Just as some ideas as to what's possible. I'm not sure how we do this
stuff under the covers, but it's all pure pyGTK.

- -dave


Greg Ewing wrote:
> If I understand correctly, firstly you're trying to create a kind
> of graphical GUI-building environment, but using your own unique
> kinds of widgets rather than the standard ones.
>
> It's hard to say what would be the best way to go about it. Basing
> each of your pseudo-widgets on an actual gtk widget would buy you
> some things -- a parent-child hierarchy, nested coordinate systems
> and clipping, and handling input events. But you may end up
> fighting against gtk in various ways, in order to handle things
> like dragging widgets from one container to another, which really
> needs to be managed by something outside the widget that was
> clicked on.
>
> Also, if you're going to want transparency or nonrectangular shaped
> widgets, you may find a real gtk widget to be too restrictive. And
> if you try to have thousands of widgets, I wouldn't be surprised if
> things get bogged down. A gtk widget is a fairly heavyweight thing,
> involving a Python object, a gtk object, and some state in the X
> server that all need to be coordinated.
>
> Donn wrote:
>> Can one have "living" visual objects without making them
>> "widgets"?
>
> At some level, yes, of course -- you can draw whatever you want and
> handle input events however you want.
>
> The question is whether the freedom you get from doing it all
> yourself is worth the extra effort it would take. I've never tried
> to do anything like this with gtk, so I'm not really sure how all
> the tradeoffs would work out.
>
> Either way, it sounds like a fairly major project, and one that
> will be bending gtk in ways it wasn't really designed to go. It
> might be better to get some experience using gtk in the normal way
> before diving into this.
>
> You might also want to look at PythonCard, which I haven't seen,
> but from what I've heard it may be doing something along similar
> lines. It's based on wxPython rather than gtk, but there might be
> some ideas in it that you could use.
>
>> I realize it's counter to where GUI's go at the moment
>
> I don't want to discourage you -- a Flash-like environment sounds
> like it would be a cool thing to have -- but as a GUI for a mundane
> application, it's probably not a good idea to depart too far from
> the platform standards. If it's too weird and wonderful, it will
> tend to repel users rather than attract them!

Task goal
According to the email thread on GUI building with gtk, which toolkit is PythonCard based on?

Source material

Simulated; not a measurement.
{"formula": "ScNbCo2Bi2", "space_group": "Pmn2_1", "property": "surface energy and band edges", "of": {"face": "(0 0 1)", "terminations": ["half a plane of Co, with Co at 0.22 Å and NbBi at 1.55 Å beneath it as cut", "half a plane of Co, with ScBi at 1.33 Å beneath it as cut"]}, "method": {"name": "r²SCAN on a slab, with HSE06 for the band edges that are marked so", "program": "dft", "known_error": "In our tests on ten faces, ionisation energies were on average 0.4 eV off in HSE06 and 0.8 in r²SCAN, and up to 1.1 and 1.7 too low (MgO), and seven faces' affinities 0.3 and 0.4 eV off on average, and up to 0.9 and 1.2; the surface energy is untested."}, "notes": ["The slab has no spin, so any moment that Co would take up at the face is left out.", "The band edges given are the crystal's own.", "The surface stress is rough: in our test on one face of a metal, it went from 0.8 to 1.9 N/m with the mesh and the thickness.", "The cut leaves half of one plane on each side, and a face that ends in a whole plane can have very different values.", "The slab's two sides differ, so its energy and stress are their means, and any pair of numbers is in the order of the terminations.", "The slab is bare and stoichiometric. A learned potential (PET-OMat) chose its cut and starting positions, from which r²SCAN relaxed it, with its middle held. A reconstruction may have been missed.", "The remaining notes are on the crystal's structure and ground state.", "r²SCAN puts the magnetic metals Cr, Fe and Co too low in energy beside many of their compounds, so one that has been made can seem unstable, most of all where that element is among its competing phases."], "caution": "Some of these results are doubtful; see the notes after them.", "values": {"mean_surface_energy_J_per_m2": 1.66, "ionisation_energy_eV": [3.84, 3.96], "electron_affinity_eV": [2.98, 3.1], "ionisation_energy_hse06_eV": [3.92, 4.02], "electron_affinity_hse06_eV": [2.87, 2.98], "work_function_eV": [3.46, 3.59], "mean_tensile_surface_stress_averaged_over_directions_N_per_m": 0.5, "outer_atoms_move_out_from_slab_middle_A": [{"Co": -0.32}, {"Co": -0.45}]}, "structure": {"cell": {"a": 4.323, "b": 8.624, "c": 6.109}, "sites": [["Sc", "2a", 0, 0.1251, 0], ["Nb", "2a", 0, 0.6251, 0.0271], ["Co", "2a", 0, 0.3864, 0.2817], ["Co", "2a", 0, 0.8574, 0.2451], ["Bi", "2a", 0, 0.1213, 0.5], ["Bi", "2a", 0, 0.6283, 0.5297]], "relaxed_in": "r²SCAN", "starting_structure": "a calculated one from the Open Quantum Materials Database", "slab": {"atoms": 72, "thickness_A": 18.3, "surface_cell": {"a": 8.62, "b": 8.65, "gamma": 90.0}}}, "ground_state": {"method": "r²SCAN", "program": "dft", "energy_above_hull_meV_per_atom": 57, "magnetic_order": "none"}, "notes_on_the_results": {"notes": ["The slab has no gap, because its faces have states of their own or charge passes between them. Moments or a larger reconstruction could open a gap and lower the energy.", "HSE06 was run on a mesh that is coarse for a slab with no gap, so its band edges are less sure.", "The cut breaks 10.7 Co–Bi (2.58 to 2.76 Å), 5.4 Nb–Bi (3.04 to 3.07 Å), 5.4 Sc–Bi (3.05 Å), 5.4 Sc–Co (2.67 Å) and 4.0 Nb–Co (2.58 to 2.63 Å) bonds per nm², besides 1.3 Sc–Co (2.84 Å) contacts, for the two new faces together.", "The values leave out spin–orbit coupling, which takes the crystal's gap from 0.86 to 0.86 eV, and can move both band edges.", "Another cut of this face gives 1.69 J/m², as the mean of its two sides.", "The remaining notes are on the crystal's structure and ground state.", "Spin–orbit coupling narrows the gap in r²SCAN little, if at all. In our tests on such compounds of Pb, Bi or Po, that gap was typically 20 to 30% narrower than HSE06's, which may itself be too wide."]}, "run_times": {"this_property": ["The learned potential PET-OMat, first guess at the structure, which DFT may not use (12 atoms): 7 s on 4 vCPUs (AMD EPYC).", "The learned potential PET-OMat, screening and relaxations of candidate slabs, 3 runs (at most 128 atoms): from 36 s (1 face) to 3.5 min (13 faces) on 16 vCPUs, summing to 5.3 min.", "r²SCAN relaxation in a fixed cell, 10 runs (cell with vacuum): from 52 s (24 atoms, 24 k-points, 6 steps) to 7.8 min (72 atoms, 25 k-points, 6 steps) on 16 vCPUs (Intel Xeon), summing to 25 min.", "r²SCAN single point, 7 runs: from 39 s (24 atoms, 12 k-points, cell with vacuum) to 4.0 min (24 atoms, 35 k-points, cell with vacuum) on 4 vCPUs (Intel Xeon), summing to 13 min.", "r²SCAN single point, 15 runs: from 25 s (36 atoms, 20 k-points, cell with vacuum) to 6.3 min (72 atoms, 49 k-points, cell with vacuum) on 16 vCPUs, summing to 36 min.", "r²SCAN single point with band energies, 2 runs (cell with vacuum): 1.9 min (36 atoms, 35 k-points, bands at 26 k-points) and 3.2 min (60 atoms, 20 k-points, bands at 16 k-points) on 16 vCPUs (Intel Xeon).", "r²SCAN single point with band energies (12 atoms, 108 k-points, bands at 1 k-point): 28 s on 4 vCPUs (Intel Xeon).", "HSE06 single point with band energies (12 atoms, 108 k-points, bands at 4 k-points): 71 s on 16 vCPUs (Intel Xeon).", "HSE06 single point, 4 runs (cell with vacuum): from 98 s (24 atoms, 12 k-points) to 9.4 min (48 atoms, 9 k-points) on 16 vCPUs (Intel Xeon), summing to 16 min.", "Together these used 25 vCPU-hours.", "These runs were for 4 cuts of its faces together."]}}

Written answer
wxPython